Muslim independent schools in South Africa are under enormous constraints to stay afloat in the current financial times. The struggling Iqra Academy in Belhar is a prime example of a Muslim school could close its doors as a consequence of insufficient funding. The school in the working-class suburb of Belhar is facing imminent closure unless sufficient funds are raised, urgently. Imaad Isaacs of the Imaad Isaacs Foundation told VOC that they are looking to raise R2.5 million over the next 10 weeks. The Imaad Isaacs Foundation is a non-profit company that recently took over the Iqra Academy.
“We need to remember that with independent schools, although they are partly subsidized by the Department of Education that partial subsidy is very small and when you take a school like Iqra Academy which charges a very minimal fee, its really not enough to run a high school. The school has always found itself in this challenge of not having sufficient finances…when you run a high school you need to have specialists and they come at huge costs,” said Isaacs.
The foundation’s aim is to ensure that the school remains open, ensuring that in 2020 students can re-register at the school and that classrooms are well equipped and ready for education. They are looking at introducing virtual education as well, bringing in facilitators and establishing a blended learning model at the school – which Isaacs says will help reduce costs while ensuring access to quality resources.
Blended learning essentially means learners will use a digital learning model supported by teachers and academic coaches.

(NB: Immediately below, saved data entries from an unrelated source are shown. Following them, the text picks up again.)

| T (K) | All atoms of ordering F1-7 | F | Mg | K | Zn | Sn |
| --- | --- | --- | --- | --- | --- | --- |
| 300 | 44% | 43% | 30% | 56% | 43% | 46% |

| T (K) | All atoms of ordering F1-1 | F | Mg | K | Zn | Sn |
| --- | --- | --- | --- | --- | --- | --- |
| 300 | 38% | 36% | 27% | 46% | 34% | 44% |
| 600 | 67% | 66% | 38% | 67% | 43% | 78% |

| T (K) | All atoms of ordering F1-2 | F | Mg | K | Zn | Sn |
| --- | --- | --- | --- | --- | --- | --- |
| 300 | 42% | 41% | 27% | 49% | 31% | 51% |

| T (K) | All atoms of ordering F1-10 | F | Mg | K | Zn | Sn |
| --- | --- | --- | --- | --- | --- | --- |
| 300 | 45% | 45% | 29% | 46% | 36% | 54% |

The motion is harmonic, so the peaks are symmetric. These values have no error bar of their own. In ordering F1-7 44% of the rms force at 300 K isn't harmonic, so its values at that temperature and above are rough. In ordering F1-1 67% of the rms force at 600 K isn't harmonic, so its values at that temperature and above are rough. For K in ordering F1-1 46% of the rms force isn't harmonic at 300 K, so that element's motion is rough from there. In ordering F1-2 42% of the rms force at 300 K isn't harmonic, so its values at that temperature and above are rough. In ordering F1-10 45% of the rms force at 300 K isn't harmonic, so its values at that temperature and above are rough. No separate long-range electric term is added to the phonons, so the splitting of longitudinal from transverse optical modes is missing at Γ and rough near it.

The R2.5 million goal will give the school the boost it needs to meet its objectives and continue to educate the more than 140 learners at the academy.
“We really want the community to come out and support us. Ultimately, this is a boost to get the school going and our long term vision is the gradual implementation of the virtual high school as well as ensuring sustainable avenues of funding for the school…within two years inshaa’Allah we will have avenues that ensure the school is sustainably run with adequate resources and that funding will no longer be an issue as it is right now,” said Isaacs.